Welcome to Welling, for your spiritual well-being and your ministry overflowing. You have met traders all over the world, as I have. They come in all kinds, as merchants, as dealers. They buy and sell all kinds of things, material things, financial instruments, anything that can be traded, people trade, even trade in people. 

In trading, there is perceived and real value exchanged for whatever is of real and perceived value. Sometimes, they get a good deal. An English tourist in Cairo was offered a large skull by a street trader. He said, this is a skull of the great Queen Cleopatra for only 100 English pounds. The tourist says, no, sir. Thank you. It’s far too expensive. And immediately, the trader produced a much smaller skull. And said, how about this one? 

The tourist asked, whose skull is that? And the trader replies, oh, this is the skull of the great Queen Cleopatra when she was a little girl. We got to watch out for traders. Then, there’s the concept of trading up, to give up something, to trade for something that’s more valuable, usually of the same kind. For example mobile phones in our situation, they constantly beckon you to trade up. What is trade in and trade up? 

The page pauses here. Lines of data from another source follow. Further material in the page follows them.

formula & symmetry & system & theory & mean IS (vs. metallic Ir) [mm/s] \\
\hline
orthorhombic Ir2AlBa5O11 & Pnma & Mössbauer signal from 193Ir nuclei & DFT-r2SCAN & -0.42 \\
rhombohedral SnIr8La3 & R3m & Mössbauer signal from 193Ir nuclei & DFT-r2SCAN & 0.83 \\
orthorhombic In9Ir3Ca2 & Cmcm & Mössbauer signal from 193Ir nuclei & DFT-r2SCAN & -0.85 \\
tetragonal Ir2TbSi2 & P4/nmm & Mössbauer signal from 193Ir nuclei & DFT-r2SCAN & 0.72 \\
orthorhombic Ir3NiY4 & Pmmm & Mössbauer signal from 193Ir nuclei & DFT-r2SCAN & 1.58 \\
rhombohedral Ir3Fe3Si2 & R3m & Mössbauer signal from 193Ir nuclei & DFT-r2SCAN & -0.33 \\
tetragonal Ir3NbLa2Ge4 & P-4m2 & Mössbauer signal from 193Ir nuclei & DFT-r2SCAN & 0.40 \\
rhombohedral Ir8YLa3 & R3m & Mössbauer signal from 193Ir nuclei & DFT-r2SCAN & 1.05 \\
tetragonal Sn4ZnIr3Sr2 & P-4m2 & Mössbauer signal from 193Ir nuclei & DFT-r2SCAN & 0.10 \\
ScTiIr & P-62m & 193Ir Mössbauer spectrum & DFT-r2SCAN & 2.59 \\
tetragonal SnIr4Y5 & P4/mmm & Mössbauer signal from 193Ir nuclei & DFT-r2SCAN & 1.40 \\
orthorhombic Ir4Rh3Ni4 & Immm & Mössbauer signal from 193Ir nuclei & DFT-r2SCAN & 0.72 \\
tetragonal Ir5TaSc2B2 & P4/mbm & Mössbauer signal from 193Ir nuclei & DFT-r2SCAN & 0.49 \\
tetragonal Ga2Ir2Sr & P4/nmm & Mössbauer signal from 193Ir nuclei & DFT-r2SCAN & 0.46 \\
cubic Al16Ir7Mg6 & Fm-3m & Mössbauer signal from 193Ir nuclei & DFT-r2SCAN & 0.91 \\
orthorhombic CuIr2Y3 & Pnma & Mössbauer signal from 193Ir nuclei & DFT-r2SCAN & 2.20 \\
monoclinic BiIr2Zr2As & Pm & Mössbauer signal from 193Ir nuclei & DFT-r2SCAN & 0.28 \\
Ca2FeIr3Ga4 & P-4m2 & 193Ir Mössbauer spectrum & DFT-r2SCAN & 0.88 \\
orthorhombic Ir3Ni3Ti2 & Pmmm & Mössbauer signal from 193Ir nuclei & DFT-r2SCAN & 1.08 \\
Y2Ir3ZnSi4 & P-4m2 & 193Ir Mössbauer spectrum & DFT-r2SCAN & 0.95 \\
Sc2Ir5Sb & Pbam & 193Ir Mössbauer spectrum & DFT-r2SCAN & 0.08 \\
monoclinic Ir5NiV6 & P2/m & Mössbauer signal from 193Ir nuclei & DFT-r2SCAN & 1.47 \\
Zr2Ir4GaSi3 & P-4m2 & 193Ir Mössbauer spectrum & DFT-r2SCAN & 0.60 \\
monoclinic Ir4Rh3Co & C2/m & Mössbauer signal from 193Ir nuclei & DFT-r2SCAN & 0.51 \\
tetragonal Ir8Fe & I4/mmm & Mössbauer signal from 193Ir nuclei & DFT-r2SCAN & 0.17 \\
Sc2ZrIr9 & P4/mmm & 193Ir Mössbauer spectrum & DFT-r2SCAN & 0.65 \\
tetragonal Ir5WTi4 & P4/mmm & Mössbauer signal from 193Ir nuclei & DFT-r2SCAN & 1.20 \\
tetragonal Sn4Ir3RhSr2 & P-4m2 & Mössbauer signal from 193Ir nuclei & DFT-r2SCAN & 0.05 \\
LaYIr2Ga4 & Amm2 & 193Ir Mössbauer spectrum & DFT-r2SCAN & 0.67 \\
orthorhombic Ir3TaMg2 & Cmmm & Mössbauer signal from 193Ir nuclei & DFT-r2SCAN & 0.30 \\
orthorhombic GaIr5 & Cmmm & Mössbauer signal from 193Ir nuclei & DFT-r2SCAN & -0.14 \\
tetragonal PtIr4Rh5 & P4/mmm & Mössbauer signal from 193Ir nuclei & DFT-r2SCAN & 0.48 \\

That’s what I wish to share with you in this episode of trading up, over and out with the old and in with the new, out with my old lacks and deficiencies and in with God’s abundance and surpluses. 

I have an unusual need. And he’s got a surplus. I am in chronic shortage. And he’s got it in plenty. I’m intellectually impoverished. And he has it in full. So if you take the ignorance to wisdom continuum on one side there’s my lack. On the other side is God’s wisdom. 

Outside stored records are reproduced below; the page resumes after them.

Within WC, CdRb2F2Br2 [I4/mmm, no. 139] (remark: without LO-TO splitting) is found to have a highest zone-center phonon frequency of 293 cm-1.
Within PBEsol, ZrWGe2Si2 [P4mm] (remark: without LO-TO splitting) is found to have a highest zone-center phonon frequency of 356 cm-1.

Computed values

| compound | space group | theory | remark | energy of mixing from Al3GaAs4 and Al3BAs4 in the P3m1 structure [meV/atom] |
|---|---|---|---|---|
| GaAl$_6$BAs$_8$ | P3m1 | MS2 | doubtful: it includes the strain energy of another functional's geometry | 10.07 |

At the r²SCAN+rVV10 with HSE06 band edges level, the MgTiO3(0001)/GaSb(111)A heterointerface shows a valence offset (film less substrate) of -4.47 eV and a conduction offset (film less substrate) of 0.179 eV.

At the r²SCAN+rVV10 with HSE06 band edges level, the LiZnN(100)/Gd2Ti2O7(100) heterointerface (remark: 4f levels left out) shows a valence offset (film less substrate) of 3.09 eV and a conduction offset (film less substrate) of 0.494 eV.

According to r²SCAN+rVV10 with HSE06 band edges, the SnS2(0001)/Si(111) heterointerface has a valence offset (film less substrate) of -1.11 eV and a conduction offset (film less substrate) of 0.0600 eV.

According to r²SCAN+rVV10 with HSE06 band edges, Pm-3m CsPbBr3(100) on P4/nmm SrTiN2(001) has a valence offset (film less substrate) of 0.526 eV and a conduction offset (film less substrate) of -0.368 eV.

According to r²SCAN+rVV10 with HSE06 band edges, Cmcm MgTi2O5(001) on R-3c Al2O3(01-12), fit 2 has a valence offset (film less substrate) of 0.361 eV and a conduction offset (film less substrate) of -3.39 eV.

According to r²SCAN+rVV10 with HSE06 band edges, the InGaSb2(100) [zincblende (110)]/ScVO4(100) heterointerface has a valence offset (film less substrate) of 3.91 eV.

At the r²SCAN+rVV10 with HSE06 band edges level, the CuCl(110)/ZnO(11-20) heterointerface shows a valence offset (film less substrate) of 1.62 eV and a conduction offset (film less substrate) of 1.46 eV.

At the r²SCAN+rVV10 with HSE06 band edges level, the La2O2S(0001)/hexagonal MoTe2(0001) heterointerface shows a valence offset (film less substrate) of -0.548 eV and a conduction offset (film less substrate) of 2.33 eV.

At the r²SCAN+rVV10 with HSE06 band edges level, the tetragonal ZrO2(001)/Cs2Se3(010) heterointerface shows a valence offset (film less substrate) of -2.84 eV and a conduction offset (film less substrate) of 1.21 eV.

At the r²SCAN+rVV10 with HSE06 band edges level, the MgTi2O5(110)/In2O3(100) heterointerface shows a valence offset (film less substrate) of -0.438 eV and a conduction offset (film less substrate) of 1.41 eV.

At the r²SCAN+rVV10 with HSE06 band edges level, the AgI(110)/InGaO3(10-12) heterointerface shows a valence offset (film less substrate) of 2.70 eV and a conduction offset (film less substrate) of 1.68 eV.

According to r²SCAN+rVV10 with HSE06 band edges, the NaErS2(10-14)/GaAs(110) heterointerface, fit 2 (remark: 4f levels left out) has a valence offset (film less substrate) of -1.55 eV and a conduction offset (film less substrate) of 0.282 eV.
Calculated properties

SrAuSi₂P₃ (P2₁/m); optB88-vdW; m_e*: 0.59 m_0
enargite-type Cu₃PS₄, under biaxial strain of -0.8% in the (001) plane; r2SCAN (remark: without LO-TO splitting); highest-frequency Γ mode without LO–TO splitting: 504 1/cm [lab value: unstrained Cu3PS4 (Pmn21): highest zone-centre phonon 539 cm⁻¹ (298 K, A' mode, IR and Raman)]
LaInSe2 (R3m); HSE06; theoretical density: 5.272 g/cm3; average nearest-neighbor distance ⟨d_NN⟩: 3.069 Å; unit-cell edge length a: 4.384 Å; c: 23.37 Å; mean bond length between the La site and its 6 nearest neighbours: 3.022 Å
RbAgSe (P63/mmc); GAM; calculated smallest direct gap: 0.239 eV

He invites us to trade up, your lack of wisdom to trade up, all for the asking, free for the asking that he will not lose anything by giving it to you. Here is the offer: 

JAMES 1: 5– if any of you lacks wisdom, let him ask of God who gives to all generously and without reproach. And it will be given to him. Those who lack wisdom, trade up and trade over. It’s an amazing offer to anyone at any time, if you lack. Lack what? Wisdom. Do you need God’s wisdom to especially address the trials that you face? 

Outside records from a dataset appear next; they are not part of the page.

With TM, we obtain for Rh₃Pt₂ (R3̄m) (remark: doubtful: it includes the strain energy of another functional's geometry) a ΔEf of 0.00 eV atom⁻¹.
Calculations on SnHfReS₆ (P3m1) with TPSS (remark: doubtful: it includes the strain energy of another functional's geometry) yield a ΔEf of -0.67 eV atom⁻¹.
Calculations on C₄H₆Te₄ (P2₁/c) with r2SCAN+D3(BJ) yield a ΔEf of 0.20 eV atom⁻¹.
With GGA-PBEsol, we obtain for RbAlHf₂O₆ (P4/mmm) a ΔEf of -2.99 eV atom⁻¹.
With MS1, we obtain for Sn₃S₃Se₂Te (P3m1) (remark: doubtful: it includes the strain energy of another functional's geometry) a ΔEf of -0.28 eV atom⁻¹.
With r²SCAN, we obtain for Ir₂Cu₄Al₉ (P3̄m1) a ΔEf of -0.52 eV atom⁻¹.
With MS-PBEl, we obtain for WTiSiC₃ (P3m1) a ΔEf of 0.18 eV atom⁻¹.
Calculations on TiAuF₆ (Fm3̄m) with GGA-PBEsol yield a ΔEf of -2.29 eV atom⁻¹.
Calculations on MgTaCo₆ (P4/mmm) with SevenNet-0 (machine-learned potential) yield a ΔEf of -0.07 eV atom⁻¹.
Calculations on Cs3SbBr6 (Fm-3m) with GGA-PBEsol yield a ΔEf of -1.45 eV atom⁻¹.
With SevenNet-l3i5 (machine-learned potential), we obtain for CaAgAs (P6₃mc) a ΔEf of -0.77 eV atom⁻¹.
With GGA-PBEsol, we obtain for HfIrSi₅ (P4/mmm) a ΔEf of -0.15 eV atom⁻¹.
With TM, we obtain for CrNi₃ (Pmmn) (remark: doubtful: it includes the strain energy of another functional's geometry) a ΔEf of 0.03 eV atom⁻¹.
Calculations on SrHfN₂O₈ (P3̄) with GGA-PBEsol yield a ΔEf of -1.47 eV atom⁻¹.
With r²SCAN, we obtain for Au₅GaP (P4/mmm) a ΔEf of 0.10 eV atom⁻¹.
Calculations on InAgS (R3̄m) with r²SCAN yield a ΔEf of -0.08 eV atom⁻¹.
With BEEF-vdW, we obtain for Pt₅Cu₇ (Cmmm) (remark: doubtful: it includes the strain energy of another functional's geometry) a ΔEf of -0.05 eV atom⁻¹.
With GGA-PBEsol, we obtain for VNi₂Ga (P4/mmm) a ΔEf of -0.30 eV atom⁻¹.
Calculations on CaRuFeP₂ (I4̄m2) with HSE (remark: doubtful: it includes the strain energy of another functional's geometry) yield a ΔEf of -0.68 eV atom⁻¹.
With r²SCAN, we obtain for Fe₆BP₂ (P6̄2m) (ferromagnetic order) a ΔEf of -0.28 eV atom⁻¹.
Calculations on CuGe₄ (P3₁21) with HSE yield a ΔEf of 0.29 eV atom⁻¹.
With GGA-PBEsol, we obtain for PdV7Ge4 (P-3m1) a ΔEf of -0.29 eV atom⁻¹.
With RPA@r2SCAN, we obtain for NaTaO₂ (P6₃/mmc) (remark: doubtful: it includes the strain energy of another functional's geometry) a ΔEf of -2.43 eV atom⁻¹.
With HSE, we obtain for YSF (P63/mmc) a ΔEf of -3.22 eV atom⁻¹.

If you’re in need of it, and agree to it, and declare it, and ask God for it, he says, I’ll give you godly perspective. You will have the perspective that these are not accidental trials. They are permitted providentially. I will give you a godly process. The trials are necessary as the process by which you grow. And I’ll help you with godly practice. 

They provide the opportunity to practice joy, counting all trials as joy, to practice wisdom, asking and applying wisdom and to practice faith without doubt in your prayers. Where do you get that perspective, the process of practice? Not from yourself. I am in need. You’re in need. What I do lack, God says, anything you lack, anything– it’s not speaking here about economic lacks. There are poor in the congregation that James speaks to. 

Not emotional lacks– he says, I want you to count it all joy. He’s not speaking about physical or social lacks. He’s speaking about lacks spiritually. That kind of wisdom does which gives you the grounding, anchoring reality to face all that is brought your way currently, for the future. You’re filled with trials now. It’s a constant reminder throughout our life that nothing is predictable. 

New things will happen. And we can never ever say we have all the wisdom we need. But we can always say, we will have all the wisdom we need for our temptations, for our testing, for our trials, the contests of life, in our relationships, in our marriages, in our family, in our friendships, in our affections and desires so that we’ll have wisdom what should be first in the heart. In our decisions, and responsibilities, opportunities, priorities, in our expressions, actions, speech, even non-verbal behavior. 

All trials are providential. As one commentator says, with wisdom, we all know that trials need not be perplexing, providential but not perplexing. So we need a deep understanding of trials as the process by which we are being shaped and the prompt by which we can ask God for wisdom. A little later on in this chapter, he’s going to speak about how we pray, pray in faith. We come to it. 

There is a divine kind of wisdom, not an earthly wisdom, not a demonic wisdom, not a human wisdom but a wisdom that comes from above, which gives us the ability to optimize trials, which shows us the path forward, and perspective, which gives us solutions, and angles, and dimensions that we did not know existed, just by asking. 

So we keep on trading up, our lacks for his gifts. No one else can give you that wisdom– your mentors cannot, your friends cannot, your peers cannot. God can use those in order to speak into your life but go directly to God. Ask him for wisdom. I have a great friend in Singapore, business success of every sort. 

Every morning, he takes his notebook and says, God, not only do I want your devotional strength for my spiritual life, I need the wisdom that comes from you for the challenges I face for this day. He writes those down, God’s perspective, God’s process, and God’s practices. Ask for wisdom, trade up, admit that your trade-in values are not so good. They are not the best. They are old and they should be out. But we trade up for the better, for the best, for the new. And we face the trials of life with God’s wisdom.